Old Spoon that I found. Seems to be made out of copper. Have never seen an eating utensil this thin


Jr. Member
Feb 23, 2022
Upvote 11


Silver Member
Jul 27, 2014
New York City
🥇 Banner finds
Detector(s) used
Minelab Excalibur II, Ace 250
Primary Interest:
All Treasure Hunting
That is a Fiddle pattern spoon. It was the dominant pattern used for spoons from the first quarter of the 19th century all the way to about 1910 prior to WWI.

The shape at the top of the handle of yours is called a Hanoverian Terminal, this shape was most common on earlier Fiddle pattern spoons, so yours likely dates to the first half of the 19th C. (The Fiddle pattern spoon existed as early as 1760 but the "shoulders" on the stem above the bowl as displayed on yours came at the turn of the 19th century so that's how we can tell its 19th c. and not earlier.

The Hanoverian Terminal was used on the earlier 18th century Fiddle pattern spoons as well but faded in the second half of the 19th c.

Most (but not all) Fiddle patern spoons are thin metal, either copper or silver, like this because they were made by hand from metal sheets that had to be cut and moulded by hand one at a time in a punch and die press.

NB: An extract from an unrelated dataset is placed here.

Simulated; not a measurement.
{"title": "Si in place of Ga, by its depth in GaAs(001)-c(4×4)β", "sort": "surface segregation", "process": "epitaxy on GaAs from the vapour, or its doping, pretreatment or contamination", "equation": "Si (deep) + Ga (shallow) → Si (shallow) + Ga (deep)", "surface": "GaAs(001)-c(4×4)β: blocks of three As dimers on a whole layer of As. It is clean.", "series": [{"series": "surface segregation, as the dopant changes (its sublattice: cation sites; crystal: GaAs; face: (001)-c(4×4)β; cover: none)", "what_changes": "the dopant", "here": "Si"}, {"series": "surface segregation, as its sublattice changes (dopant: Si; crystal: GaAs; face: (001)-c(4×4)β; cover: none)", "what_changes": "its sublattice", "here": "cation sites"}, {"series": "surface segregation, as the crystal changes (dopant: Si; its sublattice: cation sites; face: (001)-c(4×4)β; cover: none)", "what_changes": "the crystal", "here": "GaAs"}, {"series": "surface segregation, as the face changes (dopant: Si; its sublattice: cation sites; crystal: GaAs; cover: none)", "what_changes": "the face", "here": "(001)-c(4×4)β"}, {"series": "surface segregation, as the strain changes (dopant: Si; its sublattice: cation sites; crystal: GaAs; face: (001)-c(4×4)β; cover: none)", "what_changes": "the strain", "here": "none"}], "method": {"slab": "The slab has 14 atomic layers, and was built at the bulk's r²SCAN+rVV10 lattice constants. Its lowest two layers are held, as is the underside's ending of H on three dangling bonds in four. The top's reconstruction and cover were chosen, and weren't tested against others. The dopant was relaxed from the lattice's sites, and from those with four neighbours also with one bond stretched. No other form, such as an interstitial, was searched for. For this record DFT relaxed all but the 28 held atoms of the slab's 122 (Ga₄₇SiAs₆₂H₁₂), in a periodic cell of 11.30 by 11.30 Å at 90° (1.28 nm²) that is 32.5 Å high.", "dft": "Plane-wave PAW DFT in our DFT code, with a cutoff of 510 eV (around which the plane waves fade out), a 2×2 mesh of k-points shifted from Γ by 0.5 and 0.5 of a step, Gaussian smearing of 0.02 eV and a dipole correction. Structures were converged on r²SCAN+rVV10's own forces, to 0.03 eV/Å unless a doubt says otherwise, by our optimiser, in which a learned potential only chooses the next point. Each energy is then a single point with a search for lower electronic states, magnetic ones included. The values in HSE06-D3(BJ), rev-vdW-DF2 and RPBE are such single points on r²SCAN+rVV10's structures, and not those methods' own minima or saddles. RPBE has no dispersion term, so can put a state that dispersion binds, as it does a large adsorbed molecule, far too high.", "search": "Each slab was relaxed by DFT from the built lattice, with no search for rebuilt forms, so a lower form may exist.", "warnings": "The optimiser's points go through the program's interface for dynamics, which can warn of a trajectory's energy whenever the search jumps to an unrelated structure. A real change of electronic state at a given structure shows against its single point, and is then listed as a doubt."}, "known_errors": ["This sort of step missed our check against measurements. Against 6 measured segregation enthalpies on Si(001) and Ge(001), r²SCAN+rVV10 was off by 0.29 eV on average (53% of their mean size), and too low in 4. On the same structures the error was 0.30 eV (53%) in HSE06-D3(BJ), 0.26 eV (47%) in rev-vdW-DF2, 0.28 eV (51%) in RPBE. Of 9 differences over 0.3 eV between those cases, r²SCAN+rVV10 had the right sign in 8, and was off by 0.39 eV (72%) on average. The references are all one laboratory's, from growth that may not have reached equilibrium, and no compound was checked.", "On our structures, mostly of non-metals, VASP's single points repeated 133 of r²SCAN+rVV10's barriers to 0.008 eV on average (1% of their mean size), and 159 reaction energies to 0.012 eV (1%). A finer k-mesh moved such values by under 0.01 eV on average (under 1%), and by 0.17 eV at most.", "Segregation energies can depend more on the k-mesh than that average, where the dopant gives a carrier. For O and Si under GaN(10-10), and P and As under Si(001), finer meshes made r²SCAN+rVV10's values 0.03 to 0.09 eV less negative (3 to 66%). On that GaN face they also put the deep donor's spread-out electron below its trapped one, which the usual mesh favours. Two acceptors' values there moved by under 0.01 eV.", "Energies are electronic ones, extrapolated to no smearing, with no zero-point, thermal or entropy terms and no spin–orbit coupling. They hold for this slab and coverage, and the slab's size wasn't varied for this case."], "values": [{"quantity": "segregation energy to the third atomic layer", "definition": "The neutral slab's energy with the Si atom there, less that with it in the ninth atomic layer, so it's negative where the shallower site is favoured. There is one Si atom to 128 Å² of the face, so neither state is the dilute bulk's. Where a layer has several such sites, the lowest counts.", "eV": {"r²SCAN+rVV10": -0.82, "HSE06-D3(BJ)": -0.91, "rev-vdW-DF2": -0.67, "RPBE": -0.69}, "agreement": "The slab's 3 methods with dispersion agree on the sign, and span 0.24 eV, or 29% of r²SCAN+rVV10's value. RPBE, without dispersion, has the same sign as r²SCAN+rVV10."}, {"quantity": "segregation energy to the fifth atomic layer", "definition": "As for the value before, at this site.", "eV": {"r²SCAN+rVV10": -0.32, "HSE06-D3(BJ)": -0.37, "rev-vdW-DF2": -0.26, "RPBE": -0.26}, "agreement": "The slab's 3 methods with dispersion agree on the sign, and span 0.11 eV, or 34% of r²SCAN+rVV10's value. RPBE, without dispersion, has the same sign as r²SCAN+rVV10."}, {"quantity": "segregation energy to the seventh atomic layer", "definition": "As for the value before, at this site.", "eV": {"r²SCAN+rVV10": -0.17, "HSE06-D3(BJ)": -0.2, "rev-vdW-DF2": -0.11, "RPBE": -0.12}, "agreement": "The slab's 3 methods with dispersion agree on the sign, and span 0.09 eV, or 53% of r²SCAN+rVV10's value. RPBE, without dispersion, has the same sign as r²SCAN+rVV10."}], "notes": ["HSE06-D3(BJ)'s values are less sure, since the program warned of the state “Si in the ninth atomic layer” (gap may close)."], "states": {"about": "All of these are r²SCAN+rVV10's, unless a key names another method. An atom's number is its place in the cell, and a bonded neighbour is any atom within about 1.3 times the sum of the covalent radii, which at a saddle can be a mere contact. Bader's charges are left out where their basins were doubtful, and on a slab with covalent bonds between like atoms, where their signs can mislead. Löwdin's are on another scale, and are too positive by the electrons that their orbitals miss, as their mean shows. Atoms' moments are Hirshfeld's. A slab's gap and edges are those of the whole thin slab at its k-points, surface states and underside included, so they aren't the material's own. Those points omit Γ, so they can overstate even the slab's gap, and serve only to compare states. The dipole is the whole cell's, and is positive where its positive end is on top.", "each": [{"state": "Si in the third atomic layer", "formula": "Ga₄₇SiAs₆₂H₁₂", "forms_relaxed_by_dft": 6, "bonded_neighbours_Å": {"Si15": "As13 2.37, As7 2.37, As23 2.37, As29 2.39"}, "loewdin_charges_e": {"Si15": 0.35, "mean of all atoms": 0.03}, "gap_eV": {"r²SCAN+rVV10": 0.0, "HSE06-D3(BJ)": 0.0}, "dipole_e_Å": -0.5, "positions_Å": "As7 3.90 1.33 23.99; As13 1.38 -1.19 24.00; Si15 2.75 -0.04 22.45; As23 1.38 1.33 21.07; As29 4.11 -1.39 21.02"}, {"state": "Si in the fifth atomic layer", "formula": "Ga₄₇SiAs₆₂H₁₂", "forms_relaxed_by_dft": 6, "bonded_neighbours_Å": {"Si33": "As23 2.36, As41 2.40, As39 2.40, As25 2.40"}, "loewdin_charges_e": {"Si33": 0.37, "mean of all atoms": 0.03}, "gap_eV": {"r²SCAN+rVV10": 0.0, "HSE06-D3(BJ)": 0.0}, "dipole_e_Å": -0.69, "positions_Å": "As23 1.39 1.39 21.01; As25 4.13 4.13 21.19; Si33 2.79 2.78 19.71; As39 4.17 1.42 18.31; As41 1.42 4.17 18.32"}, {"state": "Si in the seventh atomic layer", "formula": "Ga₄₇SiAs₆₂H₁₂", "forms_relaxed_by_dft": 6, "bonded_neighbours_Å": {"Si50": "As39 2.38, As42 2.38, As56 2.39, As57 2.39"}, "loewdin_charges_e": {"Si50": 0.37, "mean of all atoms": 0.03}, "gap_eV": {"r²SCAN+rVV10": 0.0, "HSE06-D3(BJ)": 0.0}, "dipole_e_Å": -0.89, "positions_Å": "As39 4.23 1.42 18.25; As42 6.95 4.12 18.26; Si50 5.60 2.77 16.85; As56 6.98 1.39 15.47; As57 4.21 4.16 15.47"}, {"state": "Si in the ninth atomic layer", "formula": "Ga₄₇SiAs₆₂H₁₂", "forms_relaxed_by_dft": 6, "bonded_neighbours_Å": {"Si68": "As57 2.38, As74 2.39, As60 2.39, As75 2.40"}, "loewdin_charges_e": {"Si68": 0.36, "mean of all atoms": 0.03}, "moments_muB": {"cell": 0.93}, "gap_eV": {"r²SCAN+rVV10": 0.04, "HSE06-D3(BJ)": 0.09}, "dipole_e_Å": -0.88, "positions_Å": "As57 4.21 4.22 15.41; As60 6.98 6.97 15.44; Si68 5.59 5.60 14.05; As74 6.97 4.20 12.69; As75 4.22 6.98 12.65"}]}, "run_times": ["r²SCAN+rVV10 relaxation in our DFT code, with the learned potential PET-MAD choosing the steps, 24 runs (122 atoms): 587 to 1,513 s each on 32 vCPUs (AMD EPYC 9755).", "r²SCAN+rVV10 single point in our DFT code, with a search for lower electronic states, 24 runs (122 atoms): 392 to 925 s each on 32 vCPUs (AMD EPYC 9755, Intel Xeon).", "rev-vdW-DF2 single point in our DFT code, with a search for lower electronic states, 4 runs (122 atoms): 205 to 276 s each on 32 vCPUs (AMD EPYC, AMD EPYC 9755, Intel Xeon).", "RPBE single point in our DFT code, with a search for lower electronic states, 4 runs (122 atoms): 158 to 454 s each on 32 vCPUs (AMD EPYC 9755, Intel Xeon).", "HSE06-D3(BJ) single point in our DFT code, with a search for lower electronic states, 4 runs (122 atoms): 878 to 2,547 s each on 60 vCPUs (AMD EPYC, Intel Xeon)."]}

The cheaper spoons are usually thinner because they could be made faster with both less effort and less material. This was also simply meant to stir tea so it didn't have to be made strong. Good recovery!


Bronze Member
May 29, 2019
Detector(s) used
Garrett AT Pro, Bounty Hunter Tracker IV
Primary Interest:
All Treasure Hunting
Common around here. I believe if they were copper they were plated easily. I like finding them, It's another relic of a personal nature.